The Authoritarian Dynamic (2005) is the first of two books that explore racial, moral and social intolerance.

The goal in The Authoritarian Dynamic was to develop and test a general theory of intolerance of difference. I began with the conviction that racial, political and moral intolerance, normally studied in isolation, are really kindred spirits: driven by the same fundamental predisposition, fueled by the same motives, exacerbated by the same fears. Certainly I was not discounting the value of providing a comprehensive account of all the ideas, interests and emotions influencing some specific expression of intolerance in a particular society. But it seemed to me that insufficient attention had been paid to developing a parsimonious model illuminating general regularities in intolerant behavior, one that could help all of us better understand the specific cases and particular expressions of intolerance of interest to us.

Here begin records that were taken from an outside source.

ZnMg$_5$Se$_4$Te$_2$ (space group P3m1, #156) / HSE / computed band gap: 1.77 eV
UCoGe (space group P63/mmc) / LDA / computed band gap: 0.00 eV; vs measured: UCoGe (Pnma): band gap 0 eV (a metal, no gap)
PF$_3$ (space group Ama2, #40), biaxial ε$_∥$ = -1.5%, (100) plane / r²SCAN+D3(BJ) / computed band gap: 6.15 eV
Ta$_2$Ru (space group C2/m, #12), uniaxial [100] strain of +1.2% / GGA-PBEsol / computed band gap: 0.00 eV
KNiCl$_3$ (space group Pm-3m, #221), constrained to the KHgCl$_3$ lattice / PBEsol+SOC / computed band gap: 0.00 eV
TiIrGe (space group P-62m, #189) / HSE / computed band gap: 0.00 eV; vs measured: TiIrGe (Pnma): band gap 0 eV (a metal, no gap)
V2CrB6 (space group P6/mmm) / TM / computed band gap: 0.00 eV
WTeO6 (space group P6/mmm) / PBE0@PBE / computed band gap: 2.57 eV
PbHfS$_3$ (space group R3c, #161) / r²SCAN / computed band gap: 1.50 eV
cubic SrSnO$_3$ (space group Pm-3m, #221), biaxial ε$_∥$ = -1.5%, (111) plane / HSE / computed band gap: 3.40 eV; vs measured: unstrained SrSnO3 (Pnma): band gap 3.9 eV (powder, 295 K, UV-Vis-NIR reflectance)
GaAl$_4$N$_2$P$_3$ (space group I-4m2, #119), uniaxial [001] strain of +1% / PBE0 / computed band gap: 1.21 eV
CO$_2$ (space group P4$_2$/mnm, #136) / DD-r²SCANH / computed band gap: 11.95 eV
BaCuSO (space group Pmmm) / HSE / computed band gap: 0.00 eV
MnSb$_2$O$_6$ (space group P-31m, #162) / PBEsol+DMFT / computed band gap: 2.53 eV; vs measured: MnSb2O6 (P321): band gap 1.78 eV (nanostructure, photoacoustic spectroscopy)
antiperovskite FeCo$_3$N, uniaxial [110] strain of +2.4% / HSE / computed band gap: 0.00 eV
NaTaO3 (space group Fd-3m) / HSE06@PBE / computed band gap: 4.26 eV; vs measured: NaTaO3 (perovskite, Pnma): band gap 4.0 eV (powder, diffuse reflectance)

In The Authoritarian Dynamic, then, I revive the concept of 'authoritarianism', of a general predisposition to intolerance of difference. I manage to isolate and measure that predisposition in such a way as to avoid confounds with the attitudes and behaviors one is trying to explain: a previously inescapable tautology that had plagued prior research on authoritarianism, and reduced confidence in empirical results. I then develop and test a model--the 'authoritarian dynamic'--in which a good deal of the variance within, and a great deal of the variance across different 'varieties' of intolerance is explained by just two variables: one's fundamental predisposition to authoritarianism, interacting with changing environmental conditions of 'normative threat'. Importantly, the predispositions prove to be enduring and apparently innate, while these catalytic conditions turn out to be the central stuff of democratic politics: leaders proving fallible and unworthy of our trust, loss of confidence in institutions, high levels of disagreement and divided public opinion.

The Authoritarian Dynamic thus reconciles extant theories alternately emphasizing the individual psychology and environmental conditions conducive to intolerance. And it clarifies some persistent empirical puzzles thwarting prior attempts to give credence to the notion of authoritarianism: the mystery of a supposedly enduring predisposition that expresses itself to varying degrees in different situations; the puzzle of attitudes and behaviors, purportedly the product of individual psychology, that precipitously surge and decline in response to changing societal conditions. By means of precisely designed empirical tests--implemented by experimentally manipulating the conditions experienced by subjects with varying predispositions --I demonstrate that a wide array of behaviors considered antithetical to liberal democracy are substantially influenced by this simple predisposition responding to changing levels of normative threat.